Example 11-4. Example of a RoleMap

1 0 obj
<<
    /K 3 0 R                % the first structure element
    /ParentTree 2 0 R       % number tree of the elements
    /Type /StructTreeRoot
    /RoleMap 6 0 R          % map the custom elements
>>
endobj

2 0 obj
<<
    % a one-page document with two elements on it
    /Nums [ 0 [4 0 R 5 0 R] ]
>>
endobj

3 0 obj
<<
    /K [ 4 0 R 5 0 R ]      % there are two children to the document
    /Lang (en-US)
    /P 1 0 R                % back to the struct root
    /S /Document
    /Type /StructElem
>>
endobj

4 0 obj
<<
    /K 0                    % this is MCID 0 on the page
    /P 3 0 R
    /Pg 10 0 R              % and here is the page
    /S /Para                % Para(graph)
    /Type /StructElem
>>
endobj

5 0 obj
<<
    /K 1                    % MCID 1
    /P 3 0 R
    /Pg 10 0 R              % and here is the page
    /S /Chap                % Chap(ter)
    /Type /StructElem
>>
endobj

6 0 obj
<<
    /Para    /P
    /Chap    /Sect
>>
endobj

Associating Structure to Content

Identifying which graphics operators in a content steam are associated with a specific structure element is done by simply enclosing those elements in a pair of marked content operators—specifically BDC and EMC—and an associated property list. A simple example is presented in Example 11-5.

Example 11-5. Simple marked content example

BT
    /TT0 1 Tf
    -0.018 Tw 60 0 0 60 158.1533 714.3984 Tm
    /P <</MCID 0 >>BDC
        [(Hello W)80.2(orld)]TJ
    EMC
ET

/Figure <</MCID 1 >>BDC
    q
    541 0 0 407 36 189.4000244 cm
    /Im0 Do
    Q
EMC

This content refers to the structure elements from Example 11-2, which consisted of two numbered elements, 0 and 1, the numbers that are referenced by the MCID keys in the property lists.

Note

Although the name used in this example for the tag around the image is Figure, it could have been Foo or any other string. It is the value of the S key in the structure element dictionary that actually determines the structure type.
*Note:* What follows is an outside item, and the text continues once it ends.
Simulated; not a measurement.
{"formula": "Sc2MoO6", "space_group": "P4_2/mnm", "property": "shifts of the vibrations at Γ with pressure", "method": {"name": "harmonic modes at Γ, from force constants by perturbation theory in r²SCAN, in cells with 2% less and more volume, with the shape and atoms relaxed", "program": "The DFT code, with our own scripts for the modes and their slopes", "known_error": "In our tests on 14 insulators without moments, half of 62 measured slopes, all under 10 cm⁻¹ per GPa, were met within 0.4, and nine in ten within 1.1."}, "notes": ["A Grüneisen parameter is −d ln ν/d ln V, and a slope is that times the frequency over the bulk modulus, both at zero pressure and 0 K.", "Under 50 cm⁻¹ neither a Grüneisen parameter nor a slope counts as a value, since a small error in the forces can change them much.", "In our tests, two codes' Grüneisen parameters differed by up to 0.15 for lines above 170 cm⁻¹, and mostly by up to 0.4 for those from 90 to 150, and none under 90 was compared. For a line near 90 cm⁻¹ that pressure softens fast, they were −5.9 and −4.4.", "Polar modes are taken at their transverse frequencies.", "The remaining notes are on the crystal's structure and ground state.", "The gap in r²SCAN is typically 20 to 30% too narrow, by our tests."], "caution": "Some of these results are doubtful; see the notes after them.", "values": {"highest_mode_slope_cm-1_per_GPa": 5.0, "highest_mode_gruneisen_parameter": 1.16, "least_gruneisen_parameter_of_modes_from_50_cm-1": -6.7, "modes": [{"frequency_cm-1": 42, "symmetry": "Eu", "allowed_in": "infrared", "gruneisen_parameter": null, "slope_cm-1_per_GPa": null, "kinetic_energy_and_motion": "Mo 56%, Sc 43%"}, {"frequency_cm-1": 124, "symmetry": "B1g", "allowed_in": "Raman", "gruneisen_parameter": -6.7, "slope_cm-1_per_GPa": -4.3, "kinetic_energy_and_motion": "O 100%"}, {"frequency_cm-1": 139, "symmetry": "Eg", "allowed_in": "Raman", "gruneisen_parameter": -1.3, "slope_cm-1_per_GPa": -0.9, "kinetic_energy_and_motion": "Sc 87%"}, {"frequency_cm-1": 153, "symmetry": "B1u", "allowed_in": "neither Raman nor infrared", "gruneisen_parameter": 0.4, "slope_cm-1_per_GPa": 0.3, "kinetic_energy_and_motion": "Sc 53%, Mo 38%"}, {"frequency_cm-1": 175, "symmetry": "Eu", "allowed_in": "infrared", "gruneisen_parameter": 1.8, "slope_cm-1_per_GPa": 1.6, "kinetic_energy_and_motion": "O 75%, Sc 19%"}, {"frequency_cm-1": 183, "symmetry": "A2g", "allowed_in": "neither Raman nor infrared", "gruneisen_parameter": -2.22, "slope_cm-1_per_GPa": -2.1, "kinetic_energy_and_motion": "O 100%"}, {"frequency_cm-1": 210, "symmetry": "A1u", "allowed_in": "neither Raman nor infrared", "gruneisen_parameter": -1.51, "slope_cm-1_per_GPa": -1.6, "kinetic_energy_and_motion": "O 100%"}, {"frequency_cm-1": 243, "symmetry": "Eg", "allowed_in": "Raman", "gruneisen_parameter": 1.42, "slope_cm-1_per_GPa": 1.8, "kinetic_energy_and_motion": "Sc 59%, O 41%"}, {"frequency_cm-1": 256, "symmetry": "Eu", "allowed_in": "infrared", "gruneisen_parameter": 1.57, "slope_cm-1_per_GPa": 2.1, "kinetic_energy_and_motion": "O 70%, Sc 27%"}, {"frequency_cm-1": 265, "symmetry": "A2u", "allowed_in": "infrared", "gruneisen_parameter": 4.01, "slope_cm-1_per_GPa": 5.5, "kinetic_energy_and_motion": "O 60%, Sc 37%"}, {"frequency_cm-1": 277, "symmetry": "B1u", "allowed_in": "neither Raman nor infrared", "gruneisen_parameter": 1.39, "slope_cm-1_per_GPa": 2.0, "kinetic_energy_and_motion": "Mo 37%, Sc 32%, O 31%"}, {"frequency_cm-1": 283, "symmetry": "Eg", "allowed_in": "Raman", "gruneisen_parameter": 1.55, "slope_cm-1_per_GPa": 2.3, "kinetic_energy_and_motion": "O 63%, Sc 37%"}, {"frequency_cm-1": 297, "symmetry": "Eu", "allowed_in": "infrared", "gruneisen_parameter": 0.91, "slope_cm-1_per_GPa": 1.4, "kinetic_energy_and_motion": "Mo 61%, Sc 21%, O 18%"}, {"frequency_cm-1": 304, "symmetry": "B2u", "allowed_in": "neither Raman nor infrared", "gruneisen_parameter": -0.17, "slope_cm-1_per_GPa": -0.3, "kinetic_energy_and_motion": "O 100%"}, {"frequency_cm-1": 331, "symmetry": "A1g", "allowed_in": "Raman", "gruneisen_parameter": 2.06, "slope_cm-1_per_GPa": 3.5, "kinetic_energy_and_motion": "Sc 95%"}, {"frequency_cm-1": 358, "symmetry": "B2g", "allowed_in": "Raman", "gruneisen_parameter": 1.05, "slope_cm-1_per_GPa": 1.9, "kinetic_energy_and_motion": "Sc 78%, O 22%"}, {"frequency_cm-1": 360, "symmetry": "Eu", "allowed_in": "infrared", "gruneisen_parameter": 1.47, "slope_cm-1_per_GPa": 2.7, "kinetic_energy_and_motion": "Sc 38%, O 36%, Mo 27%"}, {"frequency_cm-1": 371, "symmetry": "A2u", "allowed_in": "infrared", "gruneisen_parameter": 0.56, "slope_cm-1_per_GPa": 1.1, "kinetic_energy_and_motion": "Mo 61%, Sc 30%"}, {"frequency_cm-1": 393, "symmetry": "B1u", "allowed_in": "neither Raman nor infrared", "gruneisen_parameter": 2.49, "slope_cm-1_per_GPa": 5.0, "kinetic_energy_and_motion": "O 90%"}, {"frequency_cm-1": 393, "symmetry": "Eg", "allowed_in": "Raman", "gruneisen_parameter": 2.71, "slope_cm-1_per_GPa": 5.5, "kinetic_energy_and_motion": "O 85%"}, {"frequency_cm-1": 398, "symmetry": "B1g", "allowed_in": "Raman", "gruneisen_parameter": 0.08, "slope_cm-1_per_GPa": 0.2, "kinetic_energy_and_motion": "O 100%"}, {"frequency_cm-1": 408, "symmetry": "Eu", "allowed_in": "infrared", "gruneisen_parameter": 2.28, "slope_cm-1_per_GPa": 4.8, "kinetic_energy_and_motion": "O 90%"}, {"frequency_cm-1": 422, "symmetry": "A2g", "allowed_in": "neither Raman nor infrared", "gruneisen_parameter": 0.19, "slope_cm-1_per_GPa": 0.4, "kinetic_energy_and_motion": "O 100%"}, {"frequency_cm-1": 443, "symmetry": "Eg", "allowed_in": "Raman", "gruneisen_parameter": 1.34, "slope_cm-1_per_GPa": 3.1, "kinetic_energy_and_motion": "O 98%"}, {"frequency_cm-1": 475, "symmetry": "A2u", "allowed_in": "infrared", "gruneisen_parameter": 1.38, "slope_cm-1_per_GPa": 3.4, "kinetic_energy_and_motion": "O 98%"}, {"frequency_cm-1": 476, "symmetry": "Eu", "allowed_in": "infrared", "gruneisen_parameter": 2.34, "slope_cm-1_per_GPa": 5.7, "kinetic_energy_and_motion": "O 96%; stretches Mo–O"}, {"frequency_cm-1": 501, "symmetry": "Eu", "allowed_in": "infrared", "gruneisen_parameter": 1.13, "slope_cm-1_per_GPa": 2.9, "kinetic_energy_and_motion": "O 81%; stretches Mo–O"}, {"frequency_cm-1": 505, "symmetry": "A1g", "allowed_in": "Raman", "gruneisen_parameter": 1.38, "slope_cm-1_per_GPa": 3.6, "kinetic_energy_and_motion": "O 99%"}, {"frequency_cm-1": 546, "symmetry": "B2g", "allowed_in": "Raman", "gruneisen_parameter": 2.3, "slope_cm-1_per_GPa": 6.5, "kinetic_energy_and_motion": "O 100%; stretches Mo–O"}, {"frequency_cm-1": 550, "symmetry": "B1u", "allowed_in": "neither Raman nor infrared", "gruneisen_parameter": 1.38, "slope_cm-1_per_GPa": 3.9, "kinetic_energy_and_motion": "O 89%"}, {"frequency_cm-1": 551, "symmetry": "Eg", "allowed_in": "Raman", "gruneisen_parameter": 1.51, "slope_cm-1_per_GPa": 4.3, "kinetic_energy_and_motion": "O 99%; stretches Mo–O"}, {"frequency_cm-1": 584, "symmetry": "A1g", "allowed_in": "Raman", "gruneisen_parameter": 1.94, "slope_cm-1_per_GPa": 5.8, "kinetic_energy_and_motion": "O 96%; stretches Mo–O"}, {"frequency_cm-1": 655, "symmetry": "B2g", "allowed_in": "Raman", "gruneisen_parameter": 1.07, "slope_cm-1_per_GPa": 3.6, "kinetic_energy_and_motion": "O 80%, Sc 20%"}, {"frequency_cm-1": 667, "symmetry": "A2u", "allowed_in": "infrared", "gruneisen_parameter": 1.65, "slope_cm-1_per_GPa": 5.7, "kinetic_energy_and_motion": "O 99%"}, {"frequency_cm-1": 761, "symmetry": "B1u", "allowed_in": "neither Raman nor infrared", "gruneisen_parameter": 1.06, "slope_cm-1_per_GPa": 4.2, "kinetic_energy_and_motion": "O 81%, Mo 15%; stretches Mo–O"}, {"frequency_cm-1": 812, "symmetry": "A1g", "allowed_in": "Raman", "gruneisen_parameter": 1.14, "slope_cm-1_per_GPa": 4.8, "kinetic_energy_and_motion": "O 100%; stretches Mo–O"}, {"frequency_cm-1": 831, "symmetry": "B2g", "allowed_in": "Raman", "gruneisen_parameter": 1.16, "slope_cm-1_per_GPa": 5.0, "kinetic_energy_and_motion": "O 98%; stretches Mo–O"}], "bulk_modulus_GPa": 194, "percent_change_of_axes_for_1_percent_of_volume": {"a": 0.39, "c": 0.22}}, "structure": {"cell": {"a": 4.752, "c": 9.309}, "sites": [["Sc", "4e", 0, 0, 0.3333], ["Mo", "2a", 0, 0, 0], ["O", "4f", 0.2875, 0.2875, 0], ["O", "8j", 0.3101, 0.3101, 0.3472]], "relaxed_in": "r²SCAN", "starting_structure": "a calculated one from the Alexandria database"}, "ground_state": {"method": "r²SCAN", "program": "dft", "energy_above_hull_meV_per_atom": 50, "magnetic_order": "none"}, "notes_on_the_results": {"notes": ["The line at 42 cm⁻¹ would turn imaginary within the range of volume, so its slope holds only close to the relaxed crystal.", "A separate calculation of its harmonic spectrum, by frozen waves, found no imaginary mode at its own wavevectors."]}, "run_times": {"this_property": ["r²SCAN relaxation in a fixed cell, 5 runs (18 atoms, 192 k-points): from 8 s (3 steps) to 15 s (5 steps) on 16 vCPUs (AMD EPYC), summing to 63 s.", "r²SCAN DFPT Γ-point phonons with their ground state, 3 runs (18 atoms, 64 k-points): 22 to 31 s each on 16 vCPUs (AMD EPYC), summing to 81 s.", "Together these used 38 vCPU-minutes."]}}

Using the same name is a very good idea and is highly recommended!

Although applying structure to the graphics operators in the page’s content stream is the most common approach, it is also possible to apply structure inside other types of content streams, such as the one associated with a form XObject. In most cases, the entire form XObject represents a complete structure element and you can just enclose the Do operator inside of the marked content, as in the preceeding example. However, it is also possible to apply the same type of marked content operators to individual graphics operators inside of the XObject’s content stream.

Note

When applying marked content operators to the individual graphics operators inside of the XObject’s content stream, it is not permitted to also include a Do for that XObject inside of some other structure element.

Tagged PDFs

Although adding structure to a PDF can be quite useful, there are additional rules that can be applied during the writing of the PDF content to enable an even richer set of semantics in the final PDF. When these rules are applied, the PDF is called a tagged PDF.

A tagged PDF document conforms to the following rules:

All text shall be represented in a form that can be converted to Unicode.
Word breaks shall be represented explicitly.
Actual content shall be distinguished from artifacts of layout and pagination.
Content shall be given in an order related to its appearance on the page, as determined by the PDF writer.
A basic layout model for describing the arrangement of structure elements on the page shall be applied.
The set of standard structure types shall be used to define the meaning of structure elements.